10:36:58 amCategories: Fieldwork, Spaces

Back in the field

Yesterday brought me no less than two très belles coïncidences. First – as I told yesterday – the issue of Le Monde I got on the Air France flight had assigned a whole page to my research object, the very reason for which I was coming down to France again this week; the French slam scene. (Today it’s Libération’s turn). The second coincidence was almost as belle; as I strolled around in my beloved Belleville/Ménilmontant neighbourhood I spotted a poster in a window announcing that the historian Pascal Blanchard, coeditor of La fracture coloniale, was having at talk at the local library 2 hours later. La fracture coloniale was in fact the very book I decided at the last moment not to bring with me here, as I would have little time for reading, - but which I’ll have to read as soon as I get back, since I’m writing an essay on the current struggle over history going on here.

So, before I took the metro down to The Seine and the junk (i.e. boat), La Guinguette Pirate, for the weekly Wednesday slam session there, I went over to Bibliothèque Couronnes to listen to Blanchard. It was in fact the fourth time in 12 months that I heard him. It was however the first time that he came to a community library right in the neighbourhood where I carry out my fieldwork.
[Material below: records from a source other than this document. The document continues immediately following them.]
Relaxed structures: Cc Ga2Se3(010) on F-43m DyNiSb(110)

2 cells of Ga2Se3(010) on 3 of DyNiSb(110), with [101] along [1-1-2]; the film is strained by +0.6% and −0.9% in the plane and +0.1% along its normal. The learned potential PET-MAD placed the film on the substrate, for up to three pairs of terminations. DFT then relaxed up to 6 Å on each side of the interface, with the rest of the substrate held and the rest of the film rigid, and the same atoms of each slab alone.

The interface (30 Dy, 32 Ga, 30 Ni, 30 Sb and 48 Se atoms), relaxed in r2SCAN+rVV10:
170
Lattice="4.4503 6.2937 0 -8.9006 6.2937 0 0 0 57.6" pbc="T T F"
Sb -6.675 6.357 6.723
Sb -2.225 6.357 6.723
Sb 2.225 6.357 6.723
Dy -2.228 3.194 6.782
Dy 2.222 3.194 6.782
Dy -2.228 9.488 6.782
Ni -0.004 1.507 6.975
Ni -4.454 7.801 6.975
Ni -0.003 7.801 6.975
Sb -4.452 3.159 9.014
Sb -0.002 3.159 9.014
Ni -2.225 4.696 9.032
Ni 2.225 4.696 9.032
Dy -4.45 6.29 9.038
Dy 0 6.29 9.038
Sb -4.452 9.453 9.014
Ni -2.225 10.99 9.032
Dy -4.45 12.584 9.038
Ni 0 1.573 11.268
Dy -2.225 3.147 11.268
Dy 2.225 3.147 11.268
Sb -6.675 6.294 11.268
Sb -2.225 6.294 11.268
Sb 2.225 6.294 11.268
Ni -4.45 7.867 11.268
Ni 0 7.867 11.268
Dy -2.225 9.441 11.268
Dy 0 0 13.493
Sb -4.45 3.147 13.493
Sb 0 3.147 13.493
Ni -6.675 4.72 13.493
Ni -2.225 4.72 13.493
Ni 2.225 4.72 13.493
Dy -4.45 6.294 13.493
Dy 0 6.294 13.493
Sb -4.45 9.441 13.493
Ni 0 1.573 15.718
Dy -2.225 3.147 15.718
Dy 2.225 3.147 15.718
Sb -6.675 6.294 15.718
Sb -2.225 6.294 15.718
Sb 2.225 6.294 15.718
Ni -4.45 7.867 15.718
Ni 0 7.867 15.718
Dy -2.225 9.441 15.718
Dy 0 0 17.943
Sb -4.45 3.147 17.943
Sb 0 3.147 17.943
Ni -6.675 4.72 17.943
Ni -2.225 4.72 17.943
Ni 2.225 4.72 17.943
Dy -4.45 6.294 17.943
Dy 0 6.294 17.943
Sb -4.45 9.441 17.943
Ni 0 1.573 20.169
Dy -2.225 3.147 20.169
Dy 2.225 3.147 20.169
Sb -6.675 6.294 20.169
Sb -2.225 6.294 20.169
Sb 2.225 6.294 20.169
Ni -4.45 7.867 20.169
Ni 0 7.867 20.169
Dy -2.225 9.441 20.169
Sb 0.008 3.138 22.346
Ni -6.672 4.723 22.384
Ni -2.226 4.74 22.358
Ni 2.222 4.722 22.372
Dy -4.455 6.295 22.427
Dy 0.005 6.289 22.418
Sb -4.462 9.433 22.376
Sb -0.004 9.44 22.365
Dy -4.455 12.577 22.399
Dy -2.203 3.112 24.517
Ni 0.013 1.539 24.598
Dy -6.694 9.404 24.558
Dy -2.246 9.374 24.559
Sb -6.701 6.263 24.675
Sb -2.223 6.301 24.654
Sb 2.24 6.288 24.667
Ni -4.48 7.833 24.71
Ni 0.016 7.847 24.67
Sb -4.464 3.324 26.614
Ni -2.316 4.731 26.632
Sb 0.014 3.317 26.655
Sb -4.478 9.67 26.697
Ni -2.244 10.907 26.735
Ni 2.305 4.748 26.757
Dy -0.054 0.298 27.076
Dy -4.51 6.394 27.082
Dy 0.066 6.386 27.099
Ga -2.295 5.008 28.828
Se -6.773 5.879 28.77
Ga 2.351 5.372 28.992
Se 2.099 7.874 29.009
Se -3.872 8.378 29.026
Se 0.027 4.757 29.749
Ga -7.668 5.765 31.04
Ga -5.202 8.813 31.025
Se 1.266 1.91 31.088
Se -3.268 4.961 31.116
Ga -2.994 2.485 31.169
Se 3.407 4.941 31.212
Se -0.979 8.238 31.172
Ga -1.022 5.857 31.551
Se -4.323 7.926 33.038
Ga 0.106 2.607 33.13
Se -6.437 5.065 33.103
Se -2.041 1.703 33.159
Ga -2.219 8.93 33.171
Se 0.369 5.07 33.335
Se -3.224 4.894 35.089
Se 3.451 4.894 35.089
Ga -7.735 5.766 35.131
Ga -1.06 5.766 35.131
Se -7.48 8.205 35.066
Se -0.805 8.205 35.066
Se -2.086 1.926 36.956
Ga -4.193 5.779 37.03
Ga 2.482 5.779 37.03
Se -4.312 8.22 36.956
Ga 0.258 2.633 37.094
Ga -1.967 8.927 37.094
Se -6.539 5.074 37.17
Se 0.136 5.074 37.17
Se 1.227 1.749 39.035
Ga -3.283 2.618 38.993
Se -0.998 8.043 39.035
Ga -5.508 8.912 38.993
Se -3.03 5.058 39.06
Se -5.256 11.352 39.06
Se -1.917 1.911 40.904
Se -6.562 4.894 40.928
Se 0.113 4.894 40.928
Se -4.143 8.205 40.904
Ga -4.397 5.766 40.969
Ga 2.278 5.766 40.969
Se 1.251 1.926 42.794
Se -0.974 8.22 42.794
Ga -3.079 2.633 42.933
Ga -7.531 5.779 42.868
Ga -0.856 5.779 42.868
Ga -5.305 8.927 42.933
Se -3.201 5.074 43.008
Se 3.474 5.074 43.008
Ga 0.055 2.618 44.831
Ga -2.17 8.912 44.831
Se -2.111 1.749 44.873
Se -6.368 5.058 44.898
Se 0.307 5.058 44.898
Se -4.336 8.043 44.873
Se -7.479 8.201 46.736
Se -0.803 8.201 46.736
Se -3.236 4.928 46.755
Se 3.44 4.928 46.755
Ga -7.731 5.749 46.827
Ga -1.055 5.749 46.827
Se -2.068 1.911 48.556
Se -4.293 8.205 48.556
Ga 0.237 2.66 48.745
Ga -1.989 8.953 48.745
Ga -4.133 5.755 48.767
Ga 2.542 5.755 48.767
Se -6.52 5.083 48.854
Se 0.155 5.083 48.854
Ga -3.466 2.943 50.218
Ga -5.691 9.236 50.218
Se -7.632 8.057 50.675
Se -0.956 8.057 50.675
Se -3.127 5.134 50.835
Se 3.548 5.134 50.835

The strained slab of Cc Ga2Se3(010) alone (32 Ga and 48 Se atoms), relaxed in r2SCAN+rVV10:
80
Lattice="4.4503 6.2937 0 -8.9006 6.2937 0 0 0 35.84" pbc="T T F"
Se -2.053 1.926 7.069
Se -4.278 8.22 7.071
Se -6.564 4.848 7.22
Se 0.112 4.848 7.22
Ga -4.627 6.027 7.681
Ga 2.049 6.027 7.679
Se 1.227 1.881 9.044
Se -0.996 8.175 9.046
Ga -3.057 2.553 9.138
Ga -7.594 5.752 9.148
Ga -0.918 5.752 9.149
Ga -5.283 8.845 9.138
Se -3.223 4.999 9.342
Se 3.452 4.998 9.341
Se -2.163 1.72 11.15
Ga 0.016 2.543 11.074
Ga -2.208 8.839 11.074
Se -6.413 4.996 11.158
Se 0.266 4.995 11.16
Se -4.387 8.013 11.151
Se -3.268 4.832 13.026
Se 3.408 4.832 13.026
Se -7.524 8.143 13.002
Se -0.848 8.143 13.002
Ga -7.778 5.704 13.067
Ga -1.103 5.704 13.067
Se -2.13 1.864 14.892
Se -4.355 8.158 14.892
Ga 0.215 2.571 15.031
Ga -4.236 5.717 14.966
Ga 2.439 5.717 14.966
Ga -2.01 8.865 15.031
Se -6.582 5.012 15.106
Se 0.093 5.012 15.106
Ga -3.326 2.556 16.929
Ga -5.551 8.85 16.929
Se 1.184 1.688 16.971
Se -3.074 4.996 16.996
Se -1.042 7.981 16.971
Se -5.299 11.29 16.996
Se -1.961 1.85 18.84
Se -4.186 8.143 18.84
Se -6.605 4.832 18.864
Se 0.07 4.832 18.864
Ga -4.441 5.704 18.905
Ga 2.235 5.704 18.905
Se 1.208 1.864 20.73
Se -1.017 8.158 20.73
Ga -7.574 5.717 20.805
Ga -0.899 5.717 20.805
Ga -3.123 2.571 20.869
Se -3.245 5.012 20.945
Se 3.431 5.012 20.945
Ga -5.348 8.865 20.869
Se -2.154 1.688 22.81
Ga 0.012 2.556 22.768
Se -6.411 4.996 22.834
Se 0.264 4.996 22.834
Se -4.379 7.981 22.81
Ga -2.213 8.85 22.768
Se -3.279 4.866 24.691
Se 3.396 4.866 24.691
Se -7.522 8.139 24.672
Se -0.847 8.139 24.672
Ga -7.774 5.687 24.763
Ga -1.099 5.687 24.763
Se -2.112 1.849 26.492
Se -4.337 8.143 26.492
Ga 0.193 2.598 26.681
Ga -4.176 5.693 26.703
Ga 2.499 5.693 26.703
Ga -2.032 8.892 26.681
Se -6.564 5.021 26.791
Se 0.112 5.021 26.791
Ga -3.51 2.881 28.154
Ga -5.735 9.175 28.154
Se -7.675 7.995 28.611
Se -1 7.995 28.611
Se -3.171 5.073 28.771
Se 3.505 5.073 28.771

(At La Guinguette, by the way, one of the slammers managed to convince me that the Le Monde article I just had thought was quite well, was quite bad. “It just tells the same old story, and doesn’t even mention all the regular soirées going on, just the star appearance this week. It’s hardly based on any research other than reading the Internet. Your study, on the other hand…” It indeed pleased me to hear that my research is taken seriously, especially since my French obviously not yet is up to the whole complexity of the slam performance repertoire…)

Yesterday was thus packed with significant happenings, and it reminded me of how overwhelming this field often felt when I stayed here last time. In the local neighbourhood, the news, politics on all levels, and in the arts world: everywhere in France these days issues of the colonial past and the cosmopolitan (or lack of cosmopolitan) present are discussed, fought over, - and lived out.

When I come back for my last 8 months of fieldwork from December onwards, I think I have to shield myself from all this noise constantly diverting my attention, and keep the focus narrowly on my specific topic of research. It suits me well that the main topic – the (Parisian) slam poetry scene – almost exclusively is situated in popular neighbourhoods in the vicinity of my favourite boulevard where I’ve spent quite a lot of time studying the social geography, as well as out in two popular suburbs. (Then I can even do a tiny little bit of research in the infamous les banlieues, the gate-keeping concept (à la Arjun Appadurai) par excellence for this kind of research in France…).